Florence Baptistery

The Baptistery was a building quite familiar, and dear, to Dante. It is also part of the Inferno scenery. In canto nineteenth, where the sin of simony (the practice of selling or buying spiritual offices, clergy promotions, consecrated objects) is punished, Dante runs into souls wedged head-first in the very floor of Hell. Their feet and legs protrude from holes in the rock; holes, Dante tells the readers, which resemble the fonts inside San Giovanni Baptistery in Florence—“il mio bel San Giovanni” (my handsome San Giovanni), as Dante addresses it, moved by the sudden memory of the Florence monument. Apparently, those fonts where also the site where Dante accomplished a quasi-heroic mission (here in Hell, and nowhere else, diligently recorded), when he broke one of them in the attempt to save someone from drowning.

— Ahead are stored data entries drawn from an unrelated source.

Surrogate-model predictions

Q: What does estimated HSE06 give for Fe on Si's site next to interstitial Na in alpha-quartz SiO2 in P3221 (remark: shallow levels aren't counted)?
A: The 0/-2 level relative to the VBM is 7.31 eV.

Q: What does surrogate HSE06 give for As on S's site next to Hf on W's site in 2H-WS2 in P63/mmc (remark: shallow levels aren't counted)?
A: The transition level above valence band (-1/-2) is 0.91 eV.

Task: estimate the ML-predicted HSE06 result for F on P's site next to Se on P's site in 3C-GaP (remark: shallow levels aren't counted).
Answer: energy of the +1/-1 transition above the valence band top 1.62 eV

Q: What does estimated HSE06 give for Hf replacing a Si atom next to a K interstitial in orthorhombic Si2N2O (remark: shallow levels aren't counted)?
A: The location of ε(+1/-1) above the valence band edge is 4.86 eV.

Rough figures, taken from calculations and perturbed at random

crystalline InGaZnO4, with Ga and Zn ordered in rows, Li on Zn's site next to interstitial F | approximate HSE06 (remark: Li_Zn–F_i can rearrange into a lower defect) | thermodynamic charge transition level (-1/-2) from the valence band 1.75 eV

Surrogate-model predictions

Formula  Case  Functional  Remark  (0/+) level relative to the valence band maximum [eV]
m-ZrO2  pair made of Be on the Zr site and a Cu interstitial (Be_Zr–Cu_i)  surrogate hybrid DFT (HSE06)  shallow levels aren't counted  1.2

Surrogate-model predictions

* C2/m Pt3Si(10-1) on Pm-3m TlCl(100): ML-estimated r2SCAN+rVV10 (remark: this method failed a lab check: work of separation) work of separation 0.59 J/m²
* I4/m Zr5Te4(110) on I4/mmm La2BiO2(101): ML-estimated r2SCAN+rVV10 work of separation 1.01 J/m²
* Cu<sub>2</sub>HgSiTe<sub>4</sub>(110) (I-42m) deposited on As<sub>2</sub>S<sub>3</sub>(010) (P2<sub>1</sub>/c): ML-estimated r2SCAN+rVV10 work of separation 0.35 J/m²
* Ni<sub>3</sub>N(11-21) (P6<sub>3</sub>22) deposited on PbTe(111) (Fm-3m): ML-estimated r2SCAN+rVV10 (remark: this method failed a lab check: work of separation) work of separation 1.34 J/m²
* Fm-3m LiF(100) on Pm-3m ScF3(100): ML-estimated r2SCAN+rVV10 work of separation 0.24 J/m²
* VNi<sub>3</sub>(112) (I4/mmm) deposited on LaCu<sub>2</sub>(0001) (P6/mmm): ML-estimated r2SCAN+rVV10 work of separation 3.65 J/m²
* La<sub>2</sub>BiO<sub>2</sub>(101) (I4/mmm) deposited on RbYS<sub>2</sub>(10-11) (R-3m): ML-estimated r2SCAN+rVV10 (remark: this method failed a lab check: work of separation) work of separation 0.85 J/m²
* YSi(010) (Cmcm) deposited on Cu<sub>2</sub>ZnSiTe<sub>4</sub>(110) (I-42m): ML-estimated r2SCAN+rVV10 (remark: this method failed a lab check: work of separation) work of separation 1.65 J/m²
About these data: all values are estimated by a machine-learned model of the named method and are neither calculated nor measured. Some random noise has been added.

ML-HSE06 | the B_{i}–Cr_{i} center in α-quartz GeO2 | association energy (neutral pair from neutral constituents, > 0 is attractive) | 1.74 eV
Density functional theory with ML-r2SCAN+rVV10 puts the relaxed separation energy per unit area for barium(110) in contact with tantalum hemicarbide (01-11) across an interface containing 2.00 ML of C (remark: this method has passed no lab check, and failed one on pairs that react) at about 1.95 J m-2.
Here the work of separation (relaxed, with the impurity staying on whichever surface gives the lower energy) for palladium(111)/molybdenum dioxide (-101) with Mg at 9.9 atoms per nm² between film and substrate (remark: this method has passed no lab check, and failed one on pairs that react) is given by ML-r2SCAN+rVV10 as about 2.3 J m-2.
Density functional theory with ML-HSE06 puts the association energy (positive = bound) for neutral pair from neutral constituents for a pair made of a gallium vacancy defect and a cobalt-for-gallium substitution (Vac_Ga–Co_Ga) in gallium arsenide (GaAs) at 0.7 eV.
The ML-HSE06 result for the interstitial trapping energy (energy before capture minus energy after, neutral charge states throughout) of diamond cubic Si (Fd-3m) containing the Co interstitial attached to a monovacancy with two Bi substituted in its first shell is 2.3 eV.
The ML-r2SCAN+rVV10 data give the interfacial work of separation for ruthenium(0001) on barium sulfate (100) with N at 0.54 monolayer coverage trapped beneath the film (remark: this method failed a lab check: a work of adhesion's change between two substrates) as 0.41 J m-2.
Rough figures, taken from calculations and perturbed at random.

What does approximate HSE06 + spin-orbit coupling give for the change in electron Schottky barrier height of the boron dopant replacing silicon at site 1 of atomic plane 3 (coordinated by 4 Si) at the interface between silicon and amorphous Ti0.33Si0.67, sample 4? about 0.8 eV.
Approximate HSE06 (VASP, unrelaxed) | gallium incorporated in the film on the silicon site surrounded by 7 titanium and 1 silicon atoms (site 5) in sample 9 of silicon contacted with amorphous Ti0.50Si0.50 | change in electron Schottky barrier height | 0.12 eV
The change in electron Schottky barrier height that approximate HSE06 + spin-orbit coupling assigns to sample 1 of the a-Ti0.33(Si,Ge)0.67/Si0.5Ge0.5 contact stack with P-for-Ge substitution in the amorphous layer (site 7, local environment: 4 Ti, 2 Ge) is -0.26 eV.
This section concerns As for Si in plane 1 (site 1, with 1 Co and 3 Si as neighbours) at a contact of amorphous Co0.50Si0.50 on Si, sample 2, whose change in electron Schottky barrier height in approximate r2SCAN (VASP, relaxed, force limit: 0.01) is -0.2 eV.
Note that the approximate r2SCAN (VASP, relaxed, k points: 3) change in electron Schottky barrier height for wide sample 9 of the a-Ti0.50(Si,Ge)0.50/Si0.5Ge0.5 interface with the Ge atom at film site 5 replaced by B (coordination shell of 2 Ti, 2 Ge and 2 Si) is -0.06 eV.
With approximate r2SCAN (VASP, unrelaxed), the change in electron Schottky barrier height for the Si-site P impurity in the amorphous overlayer of Ti0.50(Si,Ge)0.50/Si0.5Ge0.5 contact sample #17 (site #3, neighbors Ti ×3, Ge ×1, Si ×2) is -0.01 eV.
What does approximate HSE06 + spin-orbit coupling give for the change in electron Schottky barrier height of sulfur incorporated in the film on the germanium site surrounded by 2 nickel and 3 germanium atoms (site 2) in sample 3 of germanium contacted with amorphous Ni0.50Ge0.50? about -0.3 eV.
In approximate r2SCAN (VASP, relaxed, k points: 6), the change in electron Schottky barrier height associated with B-doped a-Ti0.33(Si,Ge)0.67/Si0.5Ge0.5 contact sample 4 (dopant on Si site 1, plane 5, coordination: 1 Ge + 3 Si) is 1.0 eV.
Checked the approximate r2SCAN (VASP, relaxed) change in electron Schottky barrier height for substitutional S on Si site 5 (6 Ti and 2 Si neighbours) in plane 1 of the a-Ti0.50Si0.50/Si contact (wide sample 8) and got about -0.1 eV.
Surrogate-model predictions

ML-estimated r²SCAN+rVV10 predicts that TaIr3(100)/Mo2N(001) has an interface separation energy of 4.6 J/m2.
ML-estimated r²SCAN+rVV10 predicts that Tl(0001) on LiGaO2(010) (β-NaFeO2 structure) (remark: this method failed a lab check: a work of adhesion's change between two substrates) has a work of interfacial separation per unit area of 0.6 J/m2.
ML-estimated r²SCAN+rVV10 gives ZrTe3(001)/SrPd2(100) an interface separation energy of 1.5 J/m2.
ML-estimated r²SCAN+rVV10 gives Co2MnGa(110)/Nb4O5(100) an interface separation energy of 3.4 J/m2.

A machine-learned model estimated all of the following values to approximate the stated functional; they are not calculations or measurements. Some random noise has been added.

The estimated HSE06 number for the binding energy Eb (neutral pair from neutral constituents, positive = bound) of Pt on Si's site next to Sb on Si's site in zinc-blende SiGe (F-43m, an ordered alloy) is 1.2 eV.
Within the estimated HSE06 approximation, the pair binding energy (neutral pair from neutral constituents, positive if bound) for the hydrogen–nitrogen complex (H_Si–N_Si) in zinc-blende Si0.5Ge0.5 (F-43m, ordered alloy structure) takes the value 1.0 eV.
The value we adopt for the estimated HSE06 association energy for neutral defects (positive if bound) of an In–Zn defect pair (In_Si–Zn_Ge) in zinc-blende Si0.5Ge0.5 (long-range-ordered alloy) is 0.3 eV.
For Co_i–La_Si in Si (silicon), the binding energy (positive if they attract) (between neutral defects) at the estimated HSE06 level of theory is 2.0 eV.
For a F_Si-Y_Ge pair in zinc blende Si0.5Ge0.5 (alloy with ordered site occupancy), the Eb (neutral defects, positive = bound) expected from estimated HSE06 is 4.25 eV.
The short answer is that the estimated HSE06 binding energy (positive if they attract) (between neutral defects) for a defect pair of F on the Ge site and the Mn interstitial in zinc-blende Si0.5Ge0.5 (F-43m, an ordered alloy) is 2.4 eV.
In this work, the complex binding energy (neutral defects, isolated defects minus complex) for W on a lattice site complexed with Ge on a lattice site in silicon at the estimated HSE06 level is about 0.1 eV.
Estimated HSE06 | the Y_{Ge}-B_{i} associate in diamond-cubic Ge (Fd-3m, No. 227) | binding energy (positive if they attract) (between neutral defects) | about 3.3 eV
At the estimated HSE06 level, the binding energy of the complex (> 0 is attractive) for neutral pair from neutral constituents for the Al<sub>Si</sub>–Ru<sub>Si</sub> pair in elemental silicon is 0.08 eV.
In this work, the interstitial detachment energy (cost of moving the added interstitial far from the cluster, all species neutral) for Na at an interstitial site attached to a dopant-vacancy complex of composition N3V in diamond-cubic Ge (Fd-3m) at the estimated HSE06 level is 3.39 eV.
At the estimated HSE06 level, the binding energy (positive if they attract) (between neutral defects) for the Zn-Ba pair (Zn_i–Ba_Si) in zinc blende Si0.5Ge0.5 (an ordered alloy) is 2.65 eV.
Using estimated HSE06, we find that the trapping energy (energy released when the neutral cluster binds one more neutral interstitial) for an extra F atom between lattice sites bound to a vacancy with three C on neighbouring lattice sites in elemental silicon is 3.55 eV.
Note that the estimated HSE06 pairing energy (neutral defects, positive = bound) for the (Sn_{Ge} + Co_{Ge}) complex in diamond-cubic Ge is -0.1 eV.
Estimated HSE06 | the ruthenium-platinum pair (Ru(i)–Pt(Ge)) in zinc blende Si0.5Ge0.5 (ordered alloy) | binding energy (positive if they attract) (between neutral defects) | 1.9 eV
For reference, the estimated HSE06 E<sub>b</sub> for neutral defects (positive = bound) for a substitutional Au impurity next to a substitutional Cd impurity (Au<sub>Ge</sub>–Cd<sub>Ge</sub>) in α-Ge is 0.89 eV.
About these data: all values are estimated by a machine-learned model of the named method and are neither calculated nor measured. Some random noise has been added.

Method: estimated HSE06; property: binding energy (neutral pair relative to its separate neutral parts, positive if bound); structure: a defect pair in 3C-SiC with substitutional As on the Si site next to substitutional N on the C site; value: about 0.8 eV.
We report the estimated HSE06 pair binding energy (energy of the isolated neutral defects minus that of the neutral pair) for a pair of adjacent defects in zinc-blende InP comprising a single H interstitial and W at an interstitial site as about 2.1 eV.
The estimated r2SCAN result for the segregation energy (energy change on moving the dopant from inside the semiconductor to its most stable interface site) of the Li interstitial at the interface between In (body-centred tetragonal) and SiGe(001) (remark: an idealized interface) is -0.78 eV.
Next is one F atom in an interstitial position next to S at an interstitial site in HfZrO4, where estimated HSE06 puts the association energy (energy released on pairing, with all species neutral) at about 1.2 eV.
For a system consisting of C at an interstitial site and one B atom in place of a host Ga atom on neighbouring sites in Ga2O3 (C2/m), the estimated HSE06 pair binding energy (neutral charge states, negative if unbound) is 1.7 eV.
Machine-learning estimates, not calculations

formula & space group & system & functional & result \\
\hline
4H-SiC & - & nearest-neighbour pair of P substituting for C and Mg on the C sublattice & ML-predicted HSE06 & binding energy of the complex formed via Mg_C(+2) + P_C(+1) → Mg_C–P_C(+3) -0.44 eV \\
beta-Si3N4 & - & Ca on Si's site next to a vacancy of Si & ML-HSE06 & defect-pair binding energy for Ca_Si(-1) + v_Si(-1) → Ca_Si–v_Si(-2) 1.94 eV \\
α-Al2O3 & - & Nb at a site normally held by Al paired with Mn substituting for Al at nearest-neighbour distance & ML-predicted HSE06 & E_B (neutral) 2.59 eV \\
α-quartz SiO2 & - & Al on Si's site next to Ca on Si's site & surrogate HSE06 & pair binding energy (Al_Si(-1) + Ca_Si(-2) → Al_Si–Ca_Si(-3)) -1.99 eV \\
wurtzite GaN & - & complex of Hf replacing a Ga atom and S at a N site & ML-predicted HSE06 & pair binding energy (Hf_Ga(+1) + S_N(+1) → Hf_Ga–S_N(+2)) -0.75 eV \\
InGaZnO4 & P2/m & As_O-Sb_In pair, an ordered alloy & estimated HSE06 & charge-neutral pair binding energy 1.91 eV \\
wurtzite ZnO & P63mc & nearest-neighbour configuration of an interstitial Ni atom and Ga on the O sublattice & ML-HSE06 & fixed-charge binding energy for Ga_O(+1) + Ni_i(+1) → Ga_O–Ni_i(+2) 0.22 eV \\
2H-MoS2 & - & Cu in place of one Mo atom beside a C_S substitution & ML-estimated HSE06 & pair binding energy (C_S(0) + Cu_Mo(0) → C_S–Cu_Mo(0)) 1.11 eV \\
β-Ga2O3 & - & 1NN complex of the Zr_Ga substitutional defect with substitutional As on the Ga site & surrogate HSE06 & binding energy for all-neutral constituents 0.21 eV \\
argutite (GeO2) & - & first-neighbour pair formed by Ga at a site normally held by Ge and Y substituting for Ge & ML-estimated HSE06 & fixed-charge binding energy (q = -2) -0.4 eV \\
bulk hexagonal BN & - & complex of a Ga atom occupying a B site and a S atom occupying a N site & surrogate HSE06 & binding energy of the complex formed via Ga_B(0) + S_N(0) → Ga_B–S_N(0) 1.63 eV \\
monoclinic ZrO2 & - & nearest-neighbour configuration of the Ba-on-Zr substitution and C on the O sublattice & estimated HSE06 & neutral complex dissociation energy 4.71 eV \\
Estimated by a model fitted to DFT

| Compound | Case | Functional | E_bind for (Li(Hf)–Sc(Hf))^2- formed from Li(Hf)^- + Sc(Hf)^- (> 0 is attractive) [eV] |
|---|---|---|---|
| ferroelectric orthorhombic HfO2 | Li atom occupying a Hf lattice site next to a Sc atom occupying a Hf lattice site (LiHf–ScHf) | surrogate hybrid DFT (HSE06) | 0.27 |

These calculated values have been blurred a little, so none is exact

| formula | symmetry | system | theory | remark | result |
|---|---|---|---|---|---|
| 4H-SiC | P63mc | F on C's site next to interstitial F | approximate HSE06 hybrid DFT | - | complex binding energy (> 0 is attractive) for (F_{C}-F_{i})^• formed from F_{C}^•• + F_{i}′ 4 eV |
| magnesia | Fm-3m, No. 225 | vacancy–Ti complex (VMg–TiMg) | approximate HSE06 hybrid DFT | - | (1-/2-) thermodynamic transition level above the valence band edge 5.84 eV |
| silicon-I | - | O–Au complex (O_{i}–Au_{Si}) | approximate HSE06 hybrid DFT | - | complex binding energy (> 0 is attractive) for (Au_{Si}-O_{i})^× formed from Au_{Si}^× + O_{i}^× 0.01 eV |
| o-hafnia | Pca21, No. 29 | O–Ti complex (O_{i}–Ti_{Hf}) | approximate HSE06 hybrid DFT | - | (2+/0) thermodynamic transition level above the valence band edge 0.95 eV |
| β-silicon nitride | - | Ga diffusing interstitially, charge state +1 | approximate r2SCAN meta-GGA | - | migration energy along [0 0 1] 0.03 eV |
| diamond (carbon) | - | Si–vacancy pair (VC–SiC) | approximate HSE06 hybrid DFT | - | complex binding energy (> 0 is attractive) for (Si_{C}-Va_{C})^• formed from Si_{C}^× + Va_{C}^• 4.31 eV |
| GaP | F-43m | vanadium migration by the interstitial mechanism, zinc-blende, charge 0, unpaired electrons: 5 | approximate r2SCAN meta-GGA | - | 3D migration barrier 1.04 eV |
| ZrSiO4 | I41/amd | F on O's site next to a vacancy of Zr | approximate HSE06 hybrid DFT | the host may rearrange around F_O–v_Zr(+1); the host may rearrange around v_Zr(0) | complex binding energy (> 0 is attractive) for (F_{O}-Va_{Zr})^• formed from F_{O}^• + Va_{Zr}^× 1.34 eV |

The reference to the autobiographical fact is brandished by Dante as a proof of his own integrity, juxtaposed to the mischievous conduct of the damned souls: They [the openings in the rock] did not seem to me less broad or more/than those that in my handsome San Giovanni/were made to serve as basins for baptizing;/and one of these, not many years ago,/I broke for someone who was drowning in it:/and let this be my seal to set men straight.’ Inferno 19, 16-21.